According to anthropologists, their system of bilateral descent or the norm of belonging to two clans – the “patriclan” (through the father) and “matriclan” (through the mother), allows the sons to reside with their father’s clan and the girls to live with their husband’s clan after getting married.
Their cone shaped houses are made of mud, cow dung and mopane trees to withstand the extremes of temperature in their native lands.
The tribe’s main food is porridge, made from either maize or mahangu flour. They also prefer milk, eggs, cornmeal, and on rare occasions, meat.
It is relevant to note that women and girls do more strenuous work than men, including chores like collecting firewood and plastering their homes with a traditional mixture of cow manure binder and red clay soil. Men on their part attend matters such as holding councils, herding, and slaughtering animals that force them to stay away from family for much time. Unfortunately, women usually have a poor life expectancy of only up to forty five years, ten years lower than that of men.

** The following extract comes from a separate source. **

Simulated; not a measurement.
{"series": "Ions by the loss of H from the thiols RSH, in the gas", "what_changes": "the group R", "about": "These values are gathered from the members' own records, and the series may have further members that aren't given here. A pair of members is compared in the methods that have both. The methods disagree on it if two put it in opposite orders, each by more than any stated margin, and it's otherwise too close to tell if one is within that margin. Signs are counted likewise. A percentage is null where the mean size is within the margin. Agreement between methods doesn't show that they're right.", "quantities": [{"quantity": "the threshold at 0 K of dissociative attachment, with the electron on what is lost, in eV", "methods_and_checks": ["A threshold is the least energy that an electron has to bring for the parts at rest, with no barrier or resonance calculated, and a negative one means that the step gives out energy. Single points in PySCF, in a triple-zeta basis with diffuse functions (quadruple zeta for CCSD(T)), on ωB97X-D3(BJ) structures, with a shared spin–orbit shift and, unless the value is vertical, zero-point energy. A member may never have been made. Thresholds of attachment aren't checked against measurements."], "members": [{"member": "e⁻ + H2S → SH + H⁻", "ωB97M-V": 3.1, "PBE0-D3(BJ)": 3.17, "r²SCAN-D4": 3.09, "B2GP-PLYP-D3(BJ)": 3.22, "CCSD(T)": 3.12}, {"member": "e⁻ + MeSH → CH2SH + H⁻", "ωB97M-V": 3.25, "PBE0-D3(BJ)": 3.28, "r²SCAN-D4": 3.12, "B2GP-PLYP-D3(BJ)": 3.43, "CCSD(T)": 3.3}, {"member": "e⁻ + MeSH → SMe + H⁻", "ωB97M-V": 2.9, "PBE0-D3(BJ)": 2.96, "r²SCAN-D4": 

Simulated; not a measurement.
{"formula": "CeFe3(BO3)4", "space_group": "R32", "property": "magnetic ground state among collinear orders", "method": {"name": "r²SCAN+U (U = 1 eV on Ce and 2.5 eV on Fe)", "program": "dft", "known_error": "On oxides and halides with a U in our tests, it told rightly whether a magnet has a net moment or is an antiferromagnet in 158 of 184, missed measured ordered moments by 0.3 μB on average, and gave an order to 10 of 11 that really have none."}, "notes": ["The moments are spins alone, and a site's is that within a sphere whose radius is about 0.4 of its atom's shortest bond.", "A label such as O3 counts that element's sites, in the structure's order.", "The electrons with a U may settle in several states, and this is the lowest that a search found in this cell. The moment on Ce is the spin alone, without the orbital moment, which opposes the spin and is usually larger.", "In our tests on oxides, the gap in r²SCAN with a U missed measured ones by 0.5 eV on average, and was about as often too wide as too narrow."], "caution": "Some of these results are doubtful; see the notes after them.", "values": {"magnetic_order": "antiferromagnetic", "kind_of_order_is_decided_in_this_method": true, "net_moment_μB_per_formula_unit": 0.0, "site_moments_μB": {"Ce": [0.93, -0.93], "Fe": [4.03, -4.03], "O3": [0.07, -0.07]}, "list_of_orders": [{"order": "the ground state's order (spins opposed in all of the Fe–Fe pairs at 3.20 Å, all at 4.44 Å and all of the Ce–Fe pairs at 3.81 Å)", "energy_meV_per_magnetic_atom": -16.7}, {"order": "spins opposed in all of the Fe–Fe pairs at 3.20 Å, all at 4.44 Å and none of the Ce–Fe pairs at 3.81 Å", "energy_meV_per_magnetic_atom": -13.6}, {"order": "spins opposed in all of the Fe–Fe pairs at 3.20 Å, 1/3 at 4.44 Å and 2/3 of the Ce–Fe pairs at 3.81 Å", "energy_meV_per_magnetic_atom": -13.6}, {"order": "Ce opposed to Fe (spins opposed in none of the Fe–Fe pairs at 3.20 Å, none at 4.44 Å and all of the Ce–Fe pairs at 3.81 Å)", "energy_meV_per_magnetic_atom": -3.4}, {"order": "parallel spins", "energy_meV_per_magnetic_atom": 0}]}, "structure": {"cell": {"a": 9.626, "c": 7.667}, "sites": [["Ce", "3a", 0, 0, 0], ["Fe", "9d", 0.5504, 0, 0], ["B", "3b", 0, 0, 0.5], ["B", "9e", 0.4464, 0, 0.5], ["O", "9e", 0.5897, 0, 0.5], ["O", "9e", 0.8564, 0, 0.5], ["O", "18f", 0.0257, 0.2154, 0.1865]], "relaxed_in": "r²SCAN+U (U = 1 eV on Ce and 2.5 eV on Fe)", "starting_structure": "a calculated one from the Alexandria database"}, "ground_state": {"method": "r²SCAN+U", "program": "dft", "energy_above_hull_meV_per_atom": 11}, "notes_on_the_results": {"notes": ["By their coarse meshes of k-points, the list's energies can be several meV off.", "Fe spins are opposed in all of the Fe–Fe pairs at 3.21 Å and in all at 4.43 Å. Ce spins are opposed in all of the Ce–Ce pairs at 6.12 Å and in none at 7.55 Å. The spins form alternating (001) layers, 2.6 Å apart.", "This is the lowest state found from 11 collinear starts. The list's distances and energies, per Ce or Fe atom, are from rougher runs with fewer k-points, on the structure relaxed from parallel spins. With the two compared states relaxed and with the full k-points, this state lies 17.4 meV per Ce or Fe atom below parallel spins. The list leaves out further states, from −13.4 up."]}}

The tall and slender Himba women sport unique hairstyles that are complicated and require hours of preparation. It involves braiding her hair and covering it in an unusual mixture of butter and ochre. However, as long as she is a girl, she is entitled to make only two braids, which generally becomes more, once she gets married. After she gives birth to a child, there is another addition to her hairstyle, which constitutes an ornamented headdress made of animal skin.
Single Himba men make only one braid, while after getting married, they tie their hair in the form of a turban.

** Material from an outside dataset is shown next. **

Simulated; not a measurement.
{"material": "amorphous Si₀.₆Ca₀.₄O₁.₁₆N₀.₂₉ on SiGe", "family": "amorphous insulators on silicon, germanium and other cubic channels", "design": {"channel": "SiGe", "host": "Si", "guest": "Ca", "share": 0.4, "nitrogen": 0.2}, "what": "one periodic stack of amorphous Si₀.₆Ca₀.₄O₁.₁₆N₀.₂₉ and SiGe(001), with two interfaces", "formula": "Ca22Ge44N18O77Si77", "method": "A stack is periodic, with two abrupt interfaces on SiGe(001), and has no native oxide, interlayer, hydrogen or fixed charge. The insulator has just enough extra anions to take the electrons of the faces' cut bonds. The channel is an unstrained, ordered cell of eight atoms, and not a random alloy. The insulator was melted and quenched between the faces by the learned potential PET-MAD, with every mass set to 25 u, under restraints that keep the channel whole, its back bonds free of anions, the anions apart and the film unpolarised. Then r²SCAN relaxed it for up to about eight steps at one k-point, with the channel's inner planes held, and lined up the two sides by the potentials at their atoms. The insulator's edges are medians over 6 cells of the glass alone, which PET-MAD quenched and r²SCAN relaxed. They are from PBE0 with 1/ε∞ of exact exchange, in one snapshot of PET-MAD's zero-point and 300 K vibrations. The channel's edges are HSE06's at r²SCAN's lattice, with the valence edge raised as spin–orbit coupling raises r²SCAN's. The code is our DFT code, but for the channel's lattice and spin–orbit shift and the glass's ε∞, which are VASP's.", "check_against_measurements": {"summary": "This method failed its check, against internal photoemission from one group on 12 channels and photoemission from seven groups on silicon. Between channels, a change in the insulator's conduction edge over the channel's valence edge was 0.68 eV off (root mean square), where 0.5 was allowed and predicting no change gives 0.70. A change of insulator was 0.69 eV off for electrons, against 0.64, and 0.87 for holes, against 0.92. Without silica, both were about twice as far off as predicting no change. Against internal photoemission, the conduction edges of insulators other than silica lay 0.5 eV too low on silicon, on average, and 0.5 eV too high on germanium. Barriers for holes were 0.7 eV too high on average, and Al₂O₃'s and HfO₂'s on silicon 0.9 to 2.3 eV too high. Nine of the alloy channels weren't compared, SiGe among them. The channel's gap, which the barrier for electrons subtracts, is unchecked, as are the density, the permittivity and the bonds.", "properties": {}}, "caveats": ["The potential feels no long-range field, and it sets where the ions near the interface end up, and so the interface's dipole. Melting eight pairs again in r²SCAN moved their mean barriers by up to 0.7 eV, and the standard errors leave that out.", "A stack has a gap if r²SCAN gives it over 0.3 eV at its one k-point. The others are averaged in, and the mean is unsound if they are the majority.", "By our own rule, a cell is partly crystallised if its cations' strongest Bragg peak is over half a perfect crystal's. Glassy ones have 0.15 to 0.4 of it, and some lie between.", "The hybrid's gaps of these glasses can miss those of real films by about 2 eV either way. Silica's is 9.9 eV against a measured 8.9 (Afanas'ev and Stesmans, 2000)."], "this_stack": {"electron_barrier_ev": 1.437, "hole_barrier_ev": 4.079, "r2scan_gap_at_one_k_point_ev": 1.02}, "mean_of_all_stacks": {"electron_barrier_ev": null, "hole_barrier_ev": null, "percent_with_a_gap": 30.0}, "partly_crystallised": false, "strongest_bragg_peak_of_the_cations": 0.223, "mean_atom_of_the_channel_faces": {"bonds_to_insulator_anions": 2.062, "bonds_to_insulator_cations": 0.062, "bonds_along_the_face": 0.0, "share_with_under_four_bonds": 0.0}, "largest_force_left_ev_angstrom": 0.139, "quench_ps": 13.8, "structure_from_learned_potential": {"lattice_angstrom": [[11.106, 0.0,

To get protection from the sun, women use butter, ochre, and mud to prepare a paste (otjize) that on being applied to the skin, gives them a reddish hue, symbolizing the significant unification of the earth’s red color and blood. They paint their bodies twice a day and are proud of the beautiful red glow they imbibe. Besides this, they also mix otjize with local plants and shrubs to make a refreshing perfume.

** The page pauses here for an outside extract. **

"Co in place of Si", "r²SCAN": -0.66, "PBEsol": -1.03, "RPBE": -0.9}, {"member": "As in place of Si", "note": "Relaxed again without the guest, the host at the interface ends 0.13 eV below the clean cell, and the guest's energy there includes that gain. In r²SCAN, at the interface, the cell without the guest is magnetic, which may be an artefact. In r²SCAN, PBEsol and RPBE, on the faces, the cell without the guest is magnetic, and the guest can change its moments. The clean CoSi2 parts more easily within itself, so this isn't where the joint would break, and its own atoms may also gain by staying on the other face.", "r²SCAN": -0.76, "PBEsol": -0.66, "RPBE": -0.79}], "agreement": {"margin": 0.05, "PBEsol against r²SCAN": {"on_each_member's_sign": {"agree": 7, "disagree": 0}, "on_each_pair's_order": {"agree": 18, "disagree": 1, "too_close_to_tell": 2}, "mean_difference": -0.0114, "mean_absolute_difference_as_percent_of_the_mean_size": 25.7, "mean_absolute_difference_in_changes_between_members_as_percent_of_their_mean_size": 26.1}, "RPBE against r²SCAN": {"on_each_member's_sign": {"agree": 7, "disagree": 0}, "on_each_pair's_order": {"agree": 19, "disagree": 1, "too_close_to_tell": 1}, "mean_difference": -0.109, "mean_absolute_difference_as_percent_of_the_mean_size": 14.6, "mean_absolute_difference_in_changes_between_members_as_percent_of_their_mean_size": 9.8}}}, {"quantity": "change in the ideal work of separation, in eV for each guest, when the interface is parted into two free faces, with the guest on the face of the other material", "methods_and_checks": [{"for": ["C in place of Si", "P in place of Si", "S in place of Si", "Cl in place of Si", "As in place of Si"], "about": "r²SCAN relaxations, from a learned potential's search, with the other methods as single points on those structures, scaled to their own lattices. They're at 0 K, with one guest in a small periodic cell. A guest is kept to its named sort of site, in the bulk too, though it may prefer another. In our tests on 6 cases at interfaces, twice the area moved the lowest segregation energy by 0.04 eV on average (8% of the mean size, and at most 0.11 eV), and the change in the work of separation by 0.07 eV on average (8% of the mean size, and at most 0.18 eV). Harder searches on other potentials found a form over 0.05 eV lower, in the bulk or at the interface, in none of 20 random cases, and on the faces in 4 of 20. None of those tests had a compound wire or SiO2. This sort missed its lab check, of the sign of a guest's effect on adhesion. With the guest in the lowest form that counted on either face, r²SCAN (in some cases r²SCAN+rVV10) had the right sign in 12 of 13 cases where it lowers a measured adhesion, and in 6 of 11 where it raises one (3 of 11 before we found values on oxides' faces unsound, and stopped counting them). With the guest kept on the wire's face those were 9 of 13 and 9 of 11. Most of the measurements are loose, and a bare face can be far more reactive than a real one."}, {"for": ["Co in place of Si"], "about": "r²SCAN relaxations, from a learned potential's search, with the other methods as single points on those structures, scaled to their own lattices. They're at 0 K, with one guest in a small periodic cell. A guest is kept to its named sort of site, in the bulk too, though it may prefer another. In our tests on 6 cases at interfaces, twice the area moved the lowest segregation energy by 0.04 eV on average (8% of the mean size, and at most 0.11 eV), and the change in the work of separation by 0.07 eV on average (8% of the mean size, and at most 0.18 eV). Harder searches on other potentials found a form over 0.05 eV lower, in the bulk or at the interface, in none of 20 random cases, and on the faces in 4 of 20. None of those tests had a compound wire or SiO2. This sort missed its lab check, of the sign of a guest's effect on adhesion. With the guest in the lowest form that counted on either face, r²SCAN (in some cases r²SCAN+rVV10) had the right sign in 12 of 13 cases where it lowers a measured adhesion, and in 6 of 11 where it raises one (3 of 11 before we found values on oxides' faces unsound, and stopped counting them). With the guest kept on the wire's face those were 9 of 13 and 9 of 11. Most of the measurements are loose, and a bare face can be far more reactive than a real one."}], "members": [{"member": "C in place of Si", "note": "Relaxed again without the guest, the host at the interface ends 0.13 eV below the clean cell, and the guest's energy there includes that gain. In r²SCAN, at the interface, the cell without the guest is magnetic, which may be an artefact. A form on the faces that relaxed about 0.7 eV lower isn't counted, since in it the guest has sunk into the other material, or displaced one of its atoms. In r²SCAN, PBEsol and RPBE, on the faces, the cell without the guest is magnetic, and the guest can change its moments. The clean CoSi2 parts more easily within itself, so this isn't where the joint would break, and its own atoms may also gain by staying on the other face.", "r²SCAN": 0.27, "PBEsol": -0.12, "RPBE": -0.12}, {"member": "P in place of Si", "note": "Relaxed again without the guest, the host at the interface ends 0.13 eV below the clean cell, and the guest's energy there includes that gain. In r²SCAN, at the interface, the cell without the guest is magnetic, which may be an artefact. In r²SCAN, PBEsol and RPBE, on the faces, the cell without the guest is magnetic, and the guest can change its moments. The clean CoSi2 parts more easily within itself, so this isn't where the joint would break, and its own atoms may also gain by staying on the other face.", "r²SCAN": 0.16, "PBEsol": 0.11, "RPBE": -0.31}, {"member": "S in place of Si", "note": "Relaxed again without the guest, the host at the interface ends 0.13 eV below the clean cell, and the guest's energy there includes that gain. In r²SCAN, at the interface, the cell without the guest is magnetic, which may be an artefact. In r²SCAN, PBEsol and RPBE, on the faces, the cell without the guest is magnetic, and the guest can change its moments. The clean CoSi2 parts more easily within itself, so this isn't where the joint would break, and its own atoms may also gain by staying on the other face.", "r²SCAN": -1.22, "PBEsol": -1.05, "RPBE": -1.52}, {"member": "Cl in place of Si", "note": "Relaxed again without the guest, the host at the interface ends 0.13 eV below the clean cell, and the guest's energy there includes that gain. In r²SCAN, at the interface, the cell without the guest is magnetic, which may be an artefact. In r²SCAN, PBEsol and RPBE, on the faces, the cell without the guest is magnetic, and the guest can change its moments. The clean CoSi2 parts more easily within itself, so this isn't where the joint would break, and its own atoms may also gain by staying on the other face.", "r²SCAN": -2.72, "PBEsol": -2.29, "RPBE": -2.92}, {"member": "Co in place of Si", "r²SCAN": 0.98, "PBEsol": 0.56, "RPBE": 0.26}, {"member": "As in place of Si", "note": "Relaxed again without the guest, the host at the interface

A noteworthy feature of these women is, not being permitted to use water for washing, they undertake a smoke bath daily. The reason behind this custom probably traces back to the days of the great droughts, when due to water scarcity, only men enjoyed the privilege of washing themselves.
Men wear loincloths and put on sandals for footwear. Women, on the other hand, wear skirt like dresses that are made from calf skin and remain bare-breasted throughout their lives.
Other than their unique hairstyle, the social status and importance of an individual also rests upon the jewelry they flaunt. Significantly, cone shell of the main necklace of a married woman stands for marriage. They also put on an elaborate headpiece known as an Erembe, made from sheepskin, and cover their ankles with iron bracelets.
Every morning, to communicate with their god, they light a holy fire called Okuruwo, that located between the Kraal (cattle enclosure) and the main hut of the chief, represents their ancestors. As the smoke rises towards heaven, they can correspond with their ancestors through their Supreme Being, Mukuru. A person in every family in the village acts as the fire keeper, whenever the Mukuru is not assessable. To celebrate this fire, women often get engaged in vigorous dances that involve a lot of clapping and jumping.
Himba Birth Song
This is another remarkable ritual that is earnestly pursued by these people. Much before a woman conceives, she is expected to hear the song of her unborn child, and after hearing it, she has to teach it to the child’s father so that during mating, they may sing together to welcome the unborn child. This birth song is then sung during all significant developmental phases of the child.
In recent times, the Namibian Government’s plans to construct the hydroelectric Epupa dam on the Cunene River has been opposed by the Himba community, on the grounds that after the construction, their ancestral lands would get flooded, thereby destroying their pastoral way of life. The Himba leaders are also discontented about the permanent schools set up by the Namibian government, since they contend that the culturally inappropriate educational system is a potential threat to their identity. Nonetheless, their independent lifestyle is being threatened by another serious factor – the tribe’s unscrupulous exchanging of its livestock for alcohol from traders coming from both Namibia and Angola.